**REQUIRED WORK:**
Using the text about Petal Joan Roberts, answer the following:
(a) What was the narrator's first word, according to the narrator's parents?
(b) From which country did the narrator move to England in the 1950's, and what is it called now?
(c) To which country did the narrator's third move lead, and in what year?

About Petal Joan Roberts

‘See! See!’ I said with my tiny finger pointing at something. According to my
parents, my first word was neither Mamma or Dadda, but ‘See!’

Looking back at my art work over the years since the 1960’s, I realise that
that is precisely what I want my viewers to do. To see what I see.

After my first art college years trying to imitate what I could see in nature or
anywhere else, I began to look beyond that to the more underlying aspects
of our life here. The mysteries, the legends, the different ways people
approach the same questions we are all faced with. This led me partly to
the world of what is now called fantasy, but which is really only our
collective imagination.

Moving in the 1950’s to England from tropical British Guiana (now Guyana)
in South America was my first meeting with people who had different
answers to life. Some 14 years later, moving to Denmark, as a result of
academic unemployment in the UK, was my second meeting with people
who had yet another answer, as also was my third move, to Sweden in
1971.  All these meetings loosened up my mind from what otherwise might have become a set way of thinking, and later on I began to look back to my childhood environments and saw people, the original inhabitants of my native country, who had yet another way of working out the puzzles of existence.

**SUPPLIED MATERIAL:**
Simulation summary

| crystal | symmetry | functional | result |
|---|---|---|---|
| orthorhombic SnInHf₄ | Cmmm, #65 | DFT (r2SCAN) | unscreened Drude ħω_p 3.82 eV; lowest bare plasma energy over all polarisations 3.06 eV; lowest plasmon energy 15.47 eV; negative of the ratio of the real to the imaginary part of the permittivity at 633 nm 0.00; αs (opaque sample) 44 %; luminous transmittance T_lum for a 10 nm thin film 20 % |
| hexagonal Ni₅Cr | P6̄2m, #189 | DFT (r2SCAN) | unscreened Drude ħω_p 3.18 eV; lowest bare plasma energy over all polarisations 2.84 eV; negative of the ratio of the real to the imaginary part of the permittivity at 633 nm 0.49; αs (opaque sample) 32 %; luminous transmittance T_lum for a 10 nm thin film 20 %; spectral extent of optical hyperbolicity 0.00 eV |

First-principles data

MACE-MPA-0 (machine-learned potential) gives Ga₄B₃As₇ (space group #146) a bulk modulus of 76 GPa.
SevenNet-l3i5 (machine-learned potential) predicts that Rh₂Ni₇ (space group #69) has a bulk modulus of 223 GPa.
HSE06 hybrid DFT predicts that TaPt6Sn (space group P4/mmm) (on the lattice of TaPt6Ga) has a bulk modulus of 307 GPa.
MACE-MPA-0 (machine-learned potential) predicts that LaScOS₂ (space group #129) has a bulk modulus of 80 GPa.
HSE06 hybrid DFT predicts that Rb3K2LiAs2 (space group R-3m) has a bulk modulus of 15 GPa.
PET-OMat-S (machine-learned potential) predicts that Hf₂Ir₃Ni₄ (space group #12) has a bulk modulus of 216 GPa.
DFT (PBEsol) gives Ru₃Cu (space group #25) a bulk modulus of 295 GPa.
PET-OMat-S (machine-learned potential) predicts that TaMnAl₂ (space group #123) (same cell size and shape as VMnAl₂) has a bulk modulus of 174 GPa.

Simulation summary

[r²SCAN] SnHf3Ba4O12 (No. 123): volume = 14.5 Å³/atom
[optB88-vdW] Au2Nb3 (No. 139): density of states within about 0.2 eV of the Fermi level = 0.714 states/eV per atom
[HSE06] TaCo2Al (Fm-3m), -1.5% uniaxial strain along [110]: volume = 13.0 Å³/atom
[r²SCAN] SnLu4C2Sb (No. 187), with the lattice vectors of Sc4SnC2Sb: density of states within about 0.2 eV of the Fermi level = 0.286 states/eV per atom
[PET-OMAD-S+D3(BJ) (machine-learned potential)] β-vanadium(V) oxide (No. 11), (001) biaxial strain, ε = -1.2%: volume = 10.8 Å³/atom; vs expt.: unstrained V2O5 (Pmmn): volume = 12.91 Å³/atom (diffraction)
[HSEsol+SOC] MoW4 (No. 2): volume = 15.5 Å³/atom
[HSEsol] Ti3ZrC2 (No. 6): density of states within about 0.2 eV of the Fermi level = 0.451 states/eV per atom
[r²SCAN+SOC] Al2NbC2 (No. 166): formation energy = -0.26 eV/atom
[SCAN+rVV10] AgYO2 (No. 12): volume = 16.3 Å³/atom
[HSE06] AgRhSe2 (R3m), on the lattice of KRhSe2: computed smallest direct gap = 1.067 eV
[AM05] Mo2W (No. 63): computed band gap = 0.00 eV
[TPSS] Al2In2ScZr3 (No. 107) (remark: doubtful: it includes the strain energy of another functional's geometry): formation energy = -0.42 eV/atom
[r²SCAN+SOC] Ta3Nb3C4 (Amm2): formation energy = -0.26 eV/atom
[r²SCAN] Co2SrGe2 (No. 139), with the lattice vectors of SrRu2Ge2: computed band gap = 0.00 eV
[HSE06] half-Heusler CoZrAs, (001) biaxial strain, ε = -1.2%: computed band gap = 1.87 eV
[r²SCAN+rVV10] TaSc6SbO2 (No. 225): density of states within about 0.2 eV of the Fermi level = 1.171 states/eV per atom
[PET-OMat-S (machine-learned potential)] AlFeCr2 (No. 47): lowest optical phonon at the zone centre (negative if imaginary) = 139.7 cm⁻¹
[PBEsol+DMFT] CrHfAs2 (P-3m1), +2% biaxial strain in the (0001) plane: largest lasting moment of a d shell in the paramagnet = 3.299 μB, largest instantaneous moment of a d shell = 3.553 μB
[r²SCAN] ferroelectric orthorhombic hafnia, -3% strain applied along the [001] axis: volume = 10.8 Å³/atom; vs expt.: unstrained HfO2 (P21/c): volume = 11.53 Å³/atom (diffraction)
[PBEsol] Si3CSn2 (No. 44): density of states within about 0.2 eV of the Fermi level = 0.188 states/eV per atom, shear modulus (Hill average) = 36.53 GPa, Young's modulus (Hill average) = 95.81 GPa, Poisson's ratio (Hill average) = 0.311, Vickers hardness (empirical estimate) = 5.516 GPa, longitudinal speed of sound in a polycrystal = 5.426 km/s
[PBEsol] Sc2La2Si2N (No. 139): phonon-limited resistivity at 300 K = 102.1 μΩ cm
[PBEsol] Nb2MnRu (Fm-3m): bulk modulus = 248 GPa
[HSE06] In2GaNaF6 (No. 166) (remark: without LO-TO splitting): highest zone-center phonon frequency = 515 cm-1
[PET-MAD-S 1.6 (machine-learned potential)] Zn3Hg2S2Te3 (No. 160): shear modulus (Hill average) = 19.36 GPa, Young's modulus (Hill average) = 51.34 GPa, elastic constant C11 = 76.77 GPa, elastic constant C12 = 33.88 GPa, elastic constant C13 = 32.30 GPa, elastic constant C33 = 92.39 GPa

---

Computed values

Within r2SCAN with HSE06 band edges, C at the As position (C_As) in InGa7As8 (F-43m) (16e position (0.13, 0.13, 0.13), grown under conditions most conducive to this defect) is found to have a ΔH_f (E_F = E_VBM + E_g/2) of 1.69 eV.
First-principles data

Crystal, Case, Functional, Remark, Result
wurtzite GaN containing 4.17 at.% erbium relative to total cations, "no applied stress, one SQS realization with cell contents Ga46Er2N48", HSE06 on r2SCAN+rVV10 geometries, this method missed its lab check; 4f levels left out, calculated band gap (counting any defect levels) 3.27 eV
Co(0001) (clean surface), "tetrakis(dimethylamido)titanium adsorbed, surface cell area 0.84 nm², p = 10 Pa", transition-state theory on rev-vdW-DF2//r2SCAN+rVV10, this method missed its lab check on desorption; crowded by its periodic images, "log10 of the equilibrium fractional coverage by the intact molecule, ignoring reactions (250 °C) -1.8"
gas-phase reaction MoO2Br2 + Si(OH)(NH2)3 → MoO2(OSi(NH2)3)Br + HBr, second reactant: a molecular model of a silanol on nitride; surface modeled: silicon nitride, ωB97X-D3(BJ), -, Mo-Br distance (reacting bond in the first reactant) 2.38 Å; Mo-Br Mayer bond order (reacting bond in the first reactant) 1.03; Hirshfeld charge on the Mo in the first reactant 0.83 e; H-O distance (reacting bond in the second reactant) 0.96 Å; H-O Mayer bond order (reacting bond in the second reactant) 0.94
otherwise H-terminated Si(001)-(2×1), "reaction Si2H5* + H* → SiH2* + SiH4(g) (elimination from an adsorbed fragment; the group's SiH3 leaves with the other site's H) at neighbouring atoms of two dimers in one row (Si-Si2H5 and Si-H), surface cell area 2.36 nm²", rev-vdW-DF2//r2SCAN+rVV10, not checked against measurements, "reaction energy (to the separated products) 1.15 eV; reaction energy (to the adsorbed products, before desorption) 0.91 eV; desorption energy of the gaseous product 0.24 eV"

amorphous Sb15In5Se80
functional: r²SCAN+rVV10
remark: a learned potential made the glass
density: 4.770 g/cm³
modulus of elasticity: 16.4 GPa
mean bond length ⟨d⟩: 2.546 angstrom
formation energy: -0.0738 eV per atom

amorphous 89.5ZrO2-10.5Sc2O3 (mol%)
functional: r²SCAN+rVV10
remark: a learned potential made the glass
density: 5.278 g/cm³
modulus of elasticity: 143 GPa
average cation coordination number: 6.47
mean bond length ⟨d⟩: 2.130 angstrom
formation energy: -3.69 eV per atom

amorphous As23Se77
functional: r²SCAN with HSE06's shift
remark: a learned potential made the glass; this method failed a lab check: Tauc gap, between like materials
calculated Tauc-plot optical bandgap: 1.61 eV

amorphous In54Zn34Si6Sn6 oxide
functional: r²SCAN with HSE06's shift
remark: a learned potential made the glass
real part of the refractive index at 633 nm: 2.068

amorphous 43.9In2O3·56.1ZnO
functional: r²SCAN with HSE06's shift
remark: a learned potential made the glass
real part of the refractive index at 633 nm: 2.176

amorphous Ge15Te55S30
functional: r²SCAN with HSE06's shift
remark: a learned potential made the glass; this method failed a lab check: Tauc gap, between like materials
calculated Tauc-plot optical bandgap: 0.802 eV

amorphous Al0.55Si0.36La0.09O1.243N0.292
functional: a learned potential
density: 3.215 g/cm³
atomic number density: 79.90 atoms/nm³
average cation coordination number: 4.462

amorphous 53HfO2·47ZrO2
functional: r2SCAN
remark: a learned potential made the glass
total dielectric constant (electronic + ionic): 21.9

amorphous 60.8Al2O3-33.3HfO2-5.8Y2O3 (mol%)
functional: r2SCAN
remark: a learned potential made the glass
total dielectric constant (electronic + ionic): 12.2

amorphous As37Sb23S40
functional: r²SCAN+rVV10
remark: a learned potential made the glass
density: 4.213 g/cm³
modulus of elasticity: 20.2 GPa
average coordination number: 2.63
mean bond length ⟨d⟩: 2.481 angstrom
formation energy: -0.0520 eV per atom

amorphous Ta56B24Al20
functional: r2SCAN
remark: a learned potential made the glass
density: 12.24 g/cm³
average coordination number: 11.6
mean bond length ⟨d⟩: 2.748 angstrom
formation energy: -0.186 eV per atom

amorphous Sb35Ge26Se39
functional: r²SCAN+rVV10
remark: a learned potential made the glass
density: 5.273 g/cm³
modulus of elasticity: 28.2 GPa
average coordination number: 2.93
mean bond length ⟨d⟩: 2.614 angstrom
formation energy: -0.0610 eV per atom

* * *

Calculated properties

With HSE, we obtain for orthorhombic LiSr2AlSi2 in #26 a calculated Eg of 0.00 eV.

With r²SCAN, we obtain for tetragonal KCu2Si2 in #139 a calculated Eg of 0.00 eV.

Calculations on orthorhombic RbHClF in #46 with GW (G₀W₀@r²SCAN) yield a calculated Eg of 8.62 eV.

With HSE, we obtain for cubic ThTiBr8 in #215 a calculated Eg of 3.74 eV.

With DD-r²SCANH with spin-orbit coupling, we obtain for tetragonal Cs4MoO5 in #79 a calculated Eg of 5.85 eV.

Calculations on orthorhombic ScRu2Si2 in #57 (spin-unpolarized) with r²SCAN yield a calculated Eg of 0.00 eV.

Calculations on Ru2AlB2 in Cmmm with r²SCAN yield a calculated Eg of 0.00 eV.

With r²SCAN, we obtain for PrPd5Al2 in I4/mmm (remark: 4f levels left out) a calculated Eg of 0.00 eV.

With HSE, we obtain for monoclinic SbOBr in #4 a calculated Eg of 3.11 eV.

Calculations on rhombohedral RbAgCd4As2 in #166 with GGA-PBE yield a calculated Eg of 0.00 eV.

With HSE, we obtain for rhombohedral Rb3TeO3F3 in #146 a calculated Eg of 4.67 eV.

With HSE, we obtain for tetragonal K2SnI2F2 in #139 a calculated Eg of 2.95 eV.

**TASK RESULT:**
(a) "See!"
(b) British Guiana, now called Guyana.
(c) Sweden, in 1971.